Problem details
Go through the data below and work out how many lines contain "group"; the answer is the number alone.

Records for processing
--- START ---

Relaxed structures: Pt2Ni

In Pt2Ni, the spins of the Ni atoms were started parallel, alternating in sign from one plane of Ni to the next, or absent. Indices refer to the conventional cell of the ordered crystal (Immm). On the cubic axes of the simpler crystal in which Ni and Pt aren't told apart, (001) is of the type {110} and (110) is of the type {111}. The atoms, the lattice and the sizes of the moments relaxed in each state.

Pt2Ni (Immm), spins ferromagnetic, relaxed in r2SCAN (VASP):
{"group": "Immm", "cell": {"a": 2.732, "b": 3.718, "c": 8.27}, "sites": [["Ni", "2a", 0, 0, 0], ["Pt", "4i", 0, 0, 0.3397]]}

Pt2Ni (Immm), spins ferromagnetic, relaxed in PBEsol (VASP):
{"group": "Immm", "cell": {"a": 2.698, "b": 3.721, "c": 8.159}, "sites": [["Ni", "2a", 0, 0, 0], ["Pt", "4i", 0, 0, 0.3383]]}

Pt2Ni (Immm), spins alternating (001) planes, relaxed in r2SCAN (VASP):
{"group": "Immm", "cell": {"a": 2.72, "b": 3.677, "c": 8.391}, "sites": [["Ni", "2a", 0, 0, 0], ["Pt", "4i", 0, 0, 0.3407]]}

Pt2Ni (Immm), spins alternating (001) planes, relaxed in PBEsol (VASP):
{"group": "Immm", "cell": {"a": 2.699, "b": 3.687, "c": 8.202}, "sites": [["Ni", "2a", 0, 0, 0], ["Pt", "4i", 0, 0, 0.3387]]}

Pt2Ni (started in Immm), spins alternating (110) planes, relaxed in r2SCAN (VASP):
{"group": "C2/m", "cell": {"a": 4.59, "b": 8.329, "c": 2.719, "beta": 126.22}, "sites": [["Ni", "2a", 0, 0, 0], ["Pt", "4g", 0, 0.3403, 0]]}

Pt2Ni (Immm), spins alternating (110) planes, relaxed in PBEsol (VASP):
{"group": "Immm", "cell": {"a": 2.703, "b": 3.677, "c": 8.201}, "sites": [["Ni", "2a", 0, 0, 0], ["Pt", "4i", 0, 0, 0.3387]]}

Pt2Ni (Immm), no spin, relaxed in r2SCAN (VASP):
{"group": "Immm", "cell": {"a": 2.716, "b": 3.656, "c": 8.366}, "sites": [["Ni", "2a", 0, 0, 0], ["Pt", "4i", 0, 0, 0.3399]]}

Pt2Ni (Immm), no spin, relaxed in PBEsol (VASP):
{"group": "Immm", "cell": {"a": 2.7, "b": 3.686, "c": 8.193}, "sites": [["Ni", "2a", 0, 0, 0], ["Pt", "4i", 0, 0, 0.3385]]}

--- END ---

Result for this exercise
8